4.3. Comparison of Prediction Results
To verify the effectiveness of the proposed GSA-LSTM model, a comparison is made with the non-optimized LSTM model in
Table 4. Note that five repeat experiments are conducted to average the prediction results to reduce the inherent randomness of neural network prediction. It is clearly seen that the RMSE and MAPE values of the GSA-LSTM are reduced by 8.43% and 11.28%, respectively, compared with the LSTM, which indicates that the proposed method obtains better prediction performance. Furthermore,
Figure 8 and
Figure 9 show the predicted trend plots of the NG pipeline flow obtained using the non-optimized LSTM and GSA-LSTM models, respectively. It is obvious that the proposed method can better capture the real-value curve than non-optimized LSTM.
Overall, the above experimental results confirm that the proposed GSA-LSTM method can effectively search for the optimal parameter combination for LSTM and captures the temporal features of the SCADA data, hence providing reliable predictions for the NG pipeline flow.
5. Conclusions
In this work, a prediction method for NG pipeline flow, namely GSA-LSTM, is proposed to solve the problem that traditional ML and statistical methods cannot extract temporal features from the SCADA data, which limits the accuracy of the prediction model. The proposed method first considers the correlation of the flow data of the SCADA at both ends of the pipeline, using the LSTM to learn the temporal information of the time series data at both ends of the pipeline. The past input and output of the pipeline system are used to predict the output at the next time step, effectively capturing the fluctuation trend of the original pipeline data. Then, the GSA optimization method is introduced to search for the optimal parameters for the LSTM, which solve the difficulty of manual-experience selection. Finally, a real-world NG pipeline system is carried out in the proposed method, and the experiment results demonstrate the superiority of the proposed method.

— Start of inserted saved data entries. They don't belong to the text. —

First-principles data

Measurements on unstrained ZnSnP2 (I-42d) find a thermal conductivity of 4.2 W/(m K) (polycrystal, 300 K, flash thermal diffusivity).
Task: estimate the PET-OMat-S+D3(BJ) (machine-learned potential) result for chalcopyrite ZnSnP₂ in I4̄2d (+1.6% (100) biaxial strain).
Answer: Tr(κL)/3 at room temperature 37.22 W/(m K), lattice contribution to the thermal conductivity normal to the c axis at room temperature 36.91 W/(m K), c-axis lattice thermal conductivity at room temperature 37.85 W/(m K) and average κL at room temperature (isotopically pure) 42.81 W/(m K)

In the lab, SiF4 (I-43m) shows a volume of 15.83 Å³/atom (diffraction).
Task: estimate the DFT (LDA) result for SiF₄ in I4̄3m.
Answer: volume per atom 12.0 A^3/atom

Task: estimate the DFT (PBEsol) result for Sr₃Zn₃Bi₂AsH₃ in R3 (remark: doubtful).
Answer: static dielectric constant 20.1

Task: estimate the DFT (r2SCAN) result for ZrTiPd in P4/nmm (-1.6% biaxial strain in the (001) plane).
Answer: lattice parameter along the a axis 3.144 angstrom, lattice constant c 10.87 angstrom, D_calc 7.588 g/cm3, average nearest-neighbor distance 2.781 angstrom, smallest first-neighbour distance of zirconium 2.952 angstrom and maximum distance from Zr to its first-shell neighbors 3.468 angstrom

Task: estimate the DFT (PBEsol) result for Rb₂Ba₂AsSb in P4mm.
Answer: calculated smallest direct gap 0.703 eV

Task: estimate the DFT (r2SCAN) result for TiVPd₈ in P4/m.
Answer: net spin moment 0.25 Bohr magnetons per atom

Task: estimate the hybrid DFT (HSE06) result for Hf₃Te₂Se in R32.
Answer: G_VRH 67.98 GPa, Hill-averaged Young's modulus 170.9 GPa, single-crystal elastic constant C11 165.8 GPa, single-crystal elastic constant C12 73.53 GPa, single-crystal elastic constant C13 93.93 GPa and single-crystal elastic constant C33 217.1 GPa

Task: estimate the hybrid DFT (HSE06) result for EuIr₂Ge₂ in Fmmm.
Answer: volume per atom 18.5 A^3/atom

Q: What does CAM-B3LYP+SOC give for K₂InCl₅ in C2?
A: The calculated energy band gap is 7.93 eV.

Task: estimate the r2SCAN+D3(BJ) result for AgAuSrSnCl6 in R3.
Answer: ε∞ (isotropic average) 3.744 and long-wavelength index of refraction (isotropic average) 1.935

Q: What does DFT (PBEsol) give for CoPdSn2 in P-3m1 (on the lattice of CoCuSn2)?
A: The (ρλ)_ab is 7.227 10⁻¹⁶ Ω m² and the ρ × λ parallel to the c axis is 17.41 10⁻¹⁶ Ω m².

Q: What does DFT (r2SCAN) give for Li₄HF₃ in Pm3̄m?
A: The formation energy is -2.48 eV per atom.

Q: What does DFT (PBEsol) give for KPbTlBr₆ in P312?
A: The incompressibility is 11 GPa.

Q: What does SCAN give for SrMg₂Sb₂ in I4/mmm?
A: The strong-absorption edge at α = 10 × 10⁴ cm⁻¹ is 1.873 eV, the spectral reflectance at 589 nm is 45.15 %, the index of refraction at 589 nm is 4.696, the Im(ñ) at 589 nm is 1.343, the index of refraction at 193 nm is 0.747 and the Im(ñ) at 193 nm is 2.104.

Q: What does r2SCAN0 give for CaCu₂O₄ in I4₁/a?
A: The calculated energy band gap is 3.19 eV.

Q: What does PET-OMAD-S (machine-learned potential) give for NiCu3Ag2 in P-3m1 (+2% uniaxial strain along [0001], other dimensions held)?
A: The lowest zone-center optical phonon frequency (negative if imaginary) is 45.81 cm-1.

Q: What does PBEsol0 give for AgCuIn₂S₄ in I4̄ (at p = 4 GPa)?
A: The calculated smallest direct gap is 2.001 eV.

Q: What does DFT (r2SCAN) give for BaSrTe₂ in P4/mmm (+2% strain applied along the [001] axis)?
A: The mean transverse strain ε_trans is -0.228 %.

Task: estimate the TASK result for VFeCoAl in F4̄3m (remark: doubtful).
Answer: electronic density of states near the Fermi level (within about 0.2 eV) 0.588 states/eV per atom, Fermi velocity averaged over the Fermi surface 2.903 10⁵ m/s, spin polarization around the Fermi energy 6.12 % and highest spin magnetic moment among all atomic sites 1.766 μB

Q: What does DFT (PBEsol) give for Zr₄Ag₄AlGa₃ in Imm2 (remark: doubtful: it relaxed to a cell whose proportions differ from the given one's by over 8%)?
A: The formation energy is -0.38 eV per atom.

Q: What does PBEsol+SOC give for TaAu₃ in Pmmn?
A: The electronic density of states near the Fermi level (within about 0.2 eV) is 0.348 states/eV per atom.

Measurements on CuGaSe2 (chalcopyrite, I-42d) find a band gap of 1.63 eV (298 K, one of two listed values).
Task: estimate the DD-PBE0 result for CuGaSe₂ in P4₂/m.
Answer: calculated energy band gap 3.04 eV

In experiments on Al0.4Ga0.6N (alloy, wurtzite, P63mc), the band gap is 4.22 eV (film, 295 K, optical transmission).
Q: What does AM05 give for Ga3Al2N5 in I-4m2?
A: The calculated smallest direct gap is 2.413 eV.

Q: What does hybrid DFT (HSE06) give for SrCaMg₄Si₂Sn₂ in Amm2?
A: The calculated energy band gap is 0.00 eV.

Q: What does PET-OMat-S (machine-learned potential) give for PtAu₂Cu in Cmmm?
A: The lowest zone-center optical phonon frequency (negative if imaginary) is 44.18 cm-1.

Task: estimate the MACE-MPA-0 (machine-learned potential) result for SiCN2 in Pmn21.
Answer: volume per atom 9.5 A^3/atom

Q: What does DFT (LDA) give for Sc₂SiGeSe₆ in R3 ((0001) biaxial strain, ε∥ = -4.5%, ε⊥ = 0)?
A: The strain energy per atom is 41.30 meV per atom and the mean in-plane stress (negative in compression) is -6.942 GPa.

Task: estimate the PBEsol+D3 result for In₂Ga₂AsP₂Sb in P2.
Answer: volume per atom 25.3 A^3/atom

Q: What does HSE06+D3(BJ) give for HfTi₄S₄Se₆ in P3m1?
A: The calculated energy band gap is 0.00 eV.

Q: What does DFT (r2SCAN) give for half-Heusler ZrCoAs (+1.2% (001) biaxial strain) (remark: without LO-TO splitting)?
A: The highest phonon wavenumber at q = 0 (without LO–TO splitting) is 251 cm-1.

Q: What does DFT (r2SCAN) give for LaZrC in Pmmn (remark: doubtful)?
A: The directionally averaged bare plasma frequency is 3.000 eV.

Task: estimate the hybrid DFT (HSE06) result for Hf₃TiC₂N₂ in P4mm.
Answer: electronic density of states near the Fermi level (within about 0.2 eV) 0.188 states/eV per atom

Thanks to the capability of the GSA-LSTM to analyze and predict the time series data with nonlinearity from the NG pipeline, future work will combine the prediction residual with the leak threshold to detect abnormal conditions. Since the healthy pipeline data train the model, the residual should be less than the leak threshold when the normal working condition data arrive. On the contrary, the model cannot adapt to the abnormal data when leakage occurs, and the residual will exceed the threshold range, thus realizing leakage detection.